### What needs to be done
Whenever a line in the data holds the string "potential", copy that line.
····················
cubic MnCoSb (Fm-3m)
functional: r2SCAN meta-GGA
largest atomic moment: 3.91 μB
magnetisation: 0.86 T
size of the spin polarisation at Fermi level: 38 %
lead of parallel spins over the best other order: -6 meV per magnetic atom
measured: saturation moment per atom 1.333 μB (magnetization)

Cs2PbMnCl6 (Fm-3m)
functional: r2SCAN+U
largest atomic moment: 4.48 μB
magnetisation: 0.00 T
lead of parallel spins over the best other order: -3.5 meV per magnetic atom

orthorhombic MgFe2AsN (Cmcm)
functional: r2SCAN meta-GGA
largest atomic moment: 2.32 μB
magnetisation: 0.00 T
size of the spin polarisation at Fermi level: 0.0 %
lead of parallel spins over the best other order: -266.7 meV per magnetic atom

CdFeMo2O8 (P2)
functional: r2SCAN+U
largest atomic moment: 3.44 μB
magnetisation: 0.00 T
lead of parallel spins over the best other order: -1.5 meV per magnetic atom

Mn2CoSb (F-43m)
functional: GGA-PBE
largest atomic moment: 2.99 μB
magnetisation: 0.87 T
size of the spin polarisation at Fermi level: 98 %
lead of parallel spins over the best other order: 1 meV per magnetic atom
measured: saturation moment per atom 0.98 μB (polycrystal, 5 K, SQUID)

orthorhombic LiCo2O4 (Imma)
functional: r2SCAN+U
largest atomic moment: 2.78 μB
magnetisation: 0.00 T
lead of parallel spins over the best other order: -13.2 meV per magnetic atom

triclinic ArNiF4 (P-1)
functional: r2SCAN+rVV10
largest atomic moment: 1.08 μB
magnetisation: 0.13 T
lead of parallel spins over the best other order: 4 meV per magnetic atom

cubic TiRhGe (F-43m)
functional: r2SCAN meta-GGA
largest atomic moment: 0.54 μB
magnetisation: 0.21 T
size of the spin polarisation at Fermi level: 56 %
lead of parallel spins over the best other order: 17 meV per magnetic atom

C14 ScFe₂ was studied in r²SCAN, where its spin moment of Sc equals 0.73 μB and its spin moment of Fe equals 2.49 μB.

ScNi2 [Fd-3m] was studied in r2SCANh, where its spin moment of Sc equals 0.17 μB and its spin moment of Ni equals 0.15 μB.

Within GGA-PBEsol, alpha-scandium is found to have a spin moment of Sc of 0.00 μB.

First-principles data

With r²SCAN+D3(BJ)-ATM, we obtain for a neutral hydrogen interstitial in MgY3Sc3Se8 (R-3m, No. 166) (30-atom supercell, elemental reference states) a formation enthalpy of 0.26 eV.
Calculations on InAlGa3Sb5 (Cm, No. 8) with evGW0@r²SCAN (remark: doubtful) yield an imaginary refractive index (589 nm) of 0.438.
With r²SCAN, we obtain for the (001) CoPt surface (P4/nmm, No. 129) (film 7.2 angstroms in thickness) (remark: doubtful) a net magnetic moment μ of 1.17 Bohr magnetons per atom.
Calculations on the (010) Ba2CN2Br2 surface (C2/m, No. 12) (film 6.9 angstroms in thickness) with GGA-PBEsol yield a VBM depth below vacuum of 4.53 eV.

First-principles data

tetragonal In5BrCl4 (space group I4/m) was studied in r2SCAN+rVV10, where its principal EFG component V_zz at the Br site equals -2.38 ×10²¹ V/m², its bromine electric field gradient (EFG) asymmetry parameter equals 0.00, its modulus of the bromine nuclear quadrupole coupling e²Qq/h equals 17.8 MHz, its frequency of the uppermost Br NQR line equals 8.89 MHz, its principal EFG component V_zz at the Cl site equals -2.19 ×10²¹ V/m² and its chlorine electric field gradient (EFG) asymmetry parameter equals 0.87.

Within r2SCAN+rVV10, trigonal CdZrBr6 (space group P-31c) is found to have a principal EFG component V_zz at the Cd site of 0.50 ×10²¹ V/m², a cadmium electric field gradient (EFG) asymmetry parameter of 0.00, a principal EFG component V_zz at the Zr site of -0.54 ×10²¹ V/m², a zirconium electric field gradient (EFG) asymmetry parameter of 0.00, a modulus of the zirconium nuclear quadrupole coupling e²Qq/h of 2.30 MHz and a frequency of the uppermost Zr NQR line of 0.691 MHz.

trigonal Cu2FeGaO4 (space group P-3m1) was studied in r2SCAN+U, where its principal EFG component V_zz at the Ga site equals 3.35 ×10²¹ V/m², its gallium electric field gradient (EFG) asymmetry parameter equals 0.03, its modulus of the gallium nuclear quadrupole coupling e²Qq/h equals 13.8 MHz and its frequency of the uppermost Ga NQR line equals 6.92 MHz.

Within r²SCAN, hexagonal RbLiBeF4 (space group P6_3) is found to have a principal EFG component V_zz at the Rb site of -2.81 ×10²¹ V/m², a rubidium electric field gradient (EFG) asymmetry parameter of 0.00, a modulus of the rubidium nuclear quadrupole coupling e²Qq/h of 9.08 MHz, a frequency of the uppermost Rb NQR line of 4.54 MHz, a principal EFG component V_zz at the Li site of 0.044 ×10²¹ V/m² and a lithium electric field gradient (EFG) asymmetry parameter of 0.00.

First-principles data

La2Pt8NiPd (P6/mmm), -2% biaxial strain in the (10-10) plane
functional: PET-OMAD-S (machine-learned potential)
ΔE vs. the undeformed cell: 12.80 meV per atom
average in-plane stress (tensile positive): -5.807 GPa

AgAl$_4$ (R-3m), [1-100] axis strained uniaxially by -1.2%
functional: PET-OMat-S (machine-learned potential)
ΔE vs. the undeformed cell: 0.505 meV per atom
axial stress under uniaxial loading (tensile positive): -0.797 GPa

Computed values

Task: estimate the HSE06 on r²SCAN geometries result for an In atom (bonded to 5 O; 3.65 Å from the defect) at interstitial H (charge -1; as a hydroxyl; nearest metals Ga at 2.5 Å, Zn at 2.6 Å, Ga at 2.6 Å, In at 2.8 Å and Ga at 3.0 Å) in amorphous InGaZnO4 (cooled at 270 K/ps) (remark: such values missed their lab check, which had only other elements; a learned potential made the glass; metals trap two of the electrons, and in HSE06 such forms are almost never as stable as charge +1; includes a lasting rearrangement of the glass).
Answer: C_Q(¹¹⁵In) 182 MHz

CoNi$_2$Al (#160) by PBE → Fermi velocity averaged over the Fermi surface 2.140 10⁵ m/s, spin polarisation near the Fermi level -49.93 %, highest spin magnetic moment among all atomic sites 1.321 Bohr magnetons
lanthanum antimonide (#225), on the lattice of YSb by PBE → electronic density of states near the Fermi level (within about 0.2 eV) 0.175 states/eV per atom, Fermi velocity averaged over the Fermi surface 5.018 10⁵ m/s
ordered Sr$_{0.5}$Ca$_{0.5}$FeO$_3$ (#123) by TPSS (remark: doubtful: it includes the strain energy of another functional's geometry) → formation energy per atom -2.03 eV/atom
NaNbN2 (R-3m), +2% uniaxial strain along [1-100] by optB88-vdW → theoretical E$_g$^dir 1.033 eV
In$_3$Al$_2$GaP$_3$As$_3$ (#8), -1% uniaxial strain along [001] by PBEsol → mean atomic volume 24.0 Å^3/atom
PbSi9 (I-4), +5.4% shear strain between [110] and [001] by HSE06@PBE → theoretical E$_g$ 0.62 eV
ordered Hf$_{0.75}$Zr$_{0.25}$Se$_2$, nanosheet, +1.5% biaxial strain in its plane by PBE → average nearest-neighbor distance 2.698 angstrom, vertical distance between the top and bottom atoms 3.102 angstrom, shortest bond length from Hf to its first coordination sphere 2.696 angstrom, maximum first-shell bond length around hafnium 2.700 angstrom
PbZrSe3 (P63/mmc) by PBEsol → formation energy per atom -0.74 eV/atom
CsVBr$_3$ (#194), spins alternating (0001) planes by PW91 → net magnetization 0.00 μB per atom
VMoGe$_4$ (#26) by PET-OMat-S (machine-learned potential) (remark: without LO-TO splitting) → ω$_{max}$(Γ) 316 1/cm
Al8C5 (R-3m) by PBEsol → formation energy per atom 0.18 eV/atom
BePS$_3$, nanosheet by PBEsol → electron affinity χ 3.99 eV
····················
### Answer
functional: PET-OMAD-S (machine-learned potential)
functional: PET-OMat-S (machine-learned potential)
Task: estimate the HSE06 on r²SCAN geometries result for an In atom (bonded to 5 O; 3.65 Å from the defect) at interstitial H (charge -1; as a hydroxyl; nearest metals Ga at 2.5 Å, Zn at 2.6 Å, Ga at 2.6 Å, In at 2.8 Å and Ga at 3.0 Å) in amorphous InGaZnO4 (cooled at 270 K/ps) (remark: such values missed their lab check, which had only other elements; a learned potential made the glass; metals trap two of the electrons, and in HSE06 such forms are almost never as stable as charge +1; includes a lasting rearrangement of the glass).
VMoGe$_4$ (#26) by PET-OMat-S (machine-learned potential) (remark: without LO-TO splitting) → ω$_{max}$(Γ) 316 1/cm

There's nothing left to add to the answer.